As the book progresses, it becomes clear how much the monster is changing her. She lashes out at her family uncontrollably. She changes her social clique completely. At one point, she is raped by one of her "friends". As her friends and family watch in shock, Kristina desperately tries to beat her addiction but 'Crank' is never far behind.
Kristina has three boyfriends during the book. The first is Adam ("Buddy"), whom she met while visiting her father. Adam is dating a girl named Lince, and betrays her by seeing Bree/Kristina. He introduces Kristina to the monster in a bowling alley. They fall in love, and he claims he will love Kristina forever, though they drift apart as the book progresses mainly because she is back in her hometown and because Adam is back together with Lince. He appears several time later in the book, but only through letters and phone calls, but towards the end, Kristina ends communication with him. Then Kristina runs into Brendan once she gets home. Brendan is the "good boy" who turns out to be unexpectedly bad. At one low point when Kristina is desperate for more crank, Brendan rapes her in exchange for it. Kristina's final boyfriend is Chase Wagner, the "bad boy" who is also not particularly attractive, but who does turns out to be unexpectedly kind and loving. To quote the book:
the most beautiful man
in the whole wide world
(despite what the rest of the world
could see),
showed me exactly how
making love should be."
The final few pages take place several months after the events. Her grandmother, with whom she has just gotten in touch with, passes away. Kristina describes the highlights of her last seven months of pregnancy, and the lowlights.

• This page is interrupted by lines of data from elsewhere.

Relaxed structures: GeSi8C3

In GeSi8C3, every Si atom was replaced by Sn or Pb. Each began in the structure of GeSi8C3, and the atoms and the lattice relaxed within its symmetry.

GeSi8C3 (P3m1), relaxed in mBEEF (VASP):
{"group": "P3m1", "cell": {"a": 3.419, "c": 17.573}, "sites": [["C", "1a", 0, 0, 0.1924], ["C", "1a", 0, 0, 0.5222], ["C", "1c", "2/3", "1/3", 0.8051], ["Ge", "1a", 0, 0, 0.6355], ["Si", "1a", 0, 0, 0.3013], ["Si", "1a", 0, 0, 0.8371], ["Si", "1a", 0, 0, 0.9702], ["Si", "1c", "2/3", "1/3", 0.0275], ["Si", "1c", "2/3", "1/3", 0.1608], ["Si", "1c", "2/3", "1/3", 0.3591], ["Si", "1c", "2/3", "1/3", 0.4916], ["Si", "1c", "2/3", "1/3", 0.6972]]}

GeSn8C3 (P3m1), unstable to distortion according to a learned potential, relaxed in PBEsol (GPAW):
{"group": "P3m1", "cell": {"a": 3.439, "c": 26.099}, "sites": [["C", "1a", 0, 0, 0.1912], ["C", "1a", 0, 0, 0.533], ["C", "1c", "2/3", "1/3", 0.802], ["Ge", "1a", 0, 0, 0.6072], ["Sn", "1a", 0, 0, 0.2752], ["Sn", "1a", 0, 0, 0.8318], ["Sn", "1a", 0, 0, 0.9464], ["Sn", "1c", "2/3", "1/3", 0.0462], ["Sn", "1c", "2/3", "1/3", 0.1611], ["Sn", "1c", "2/3", "1/3", 0.3873], ["Sn", "1c", "2/3", "1/3", 0.501], ["Sn", "1c", "2/3", "1/3", 0.7176]]}

GePb8C3 (P3m1), unstable to distortion according to a learned potential, relaxed in PBEsol (GPAW):
{"group": "P3m1", "cell": {"a": 3.602, "c": 26.98}, "sites": [["C", "1a", 0, 0, 0.1955], ["C", "1a", 0, 0, 0.5374], ["C", "1c", "2/3", "1/3", 0.7975], ["Ge", "1a", 0, 0, 0.6074], ["Pb", "1a", 0, 0, 0.2798], ["Pb", "1a", 0, 0, 0.8283], ["Pb", "1a", 0, 0, 0.9464], ["Pb", "1c", "2/3", "1/3", 0.0453], ["Pb", "1c", "2/3", "1/3", 0.1638], ["Pb", "1c", "2/3", "1/3", 0.3837], ["Pb", "1c", "2/3", "1/3", 0.5024], ["Pb", "1c", "2/3", "1/3", 0.7125]]}

GePb8C3 (P3m1), unstable to distortion according to a learned potential, relaxed in mBEEF (VASP):
{"group": "P3m1", "cell": {"a": 3.647, "c": 28.326}, "sites": [["C", "1a", 0, 0, 0.195], ["C", "1a", 0, 0, 0.5223], ["C", "1c", "2/3", "1/3", 0.8134], ["Ge", "1a", 0, 0, 0.5873], ["Pb", "1a", 0, 0, 0.2754], ["Pb", "1a", 0, 0, 0.8426], ["Pb", "1a", 0, 0, 0.9562], ["Pb", "1c", "2/3", "1/3", 0.0505], ["Pb", "1c", "2/3", "1/3", 0.1644], ["Pb", "1c", "2/3", "1/3", 0.371], ["Pb", "1c", "2/3", "1/3", 0.4887], ["Pb", "1c", "2/3", "1/3", 0.7331]]}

Kristina is now a seventeen-year-old mother of her and Brendan's son, Hunter Seth, who she raises with help from her mother. Chase Wagner, who was originally thought to be the baby's father, wants to stay with Kristina to raise the baby, but she urges him to follow his dreams to USC, where he ends up telling her in a letter that he is going to stay in Los Angeles. She tells the reader her experience with "the monster" and how addiction is "more than a word." Although, the ending is written in a dark tone, as Kristina reveals that the monster "is calling her out of the door" at that very moment.
In an author's note in the beginning of the novel, its author, Ellen Hopkins, states the book is loosely based on the events of her daughter, who also became involved with a life full of drugs and a teen pregnancy. She describes how it all worked out, but how drugs are very serious and life-ruining. The book is an example of one life that was majorly impacted in a drug-related struggle.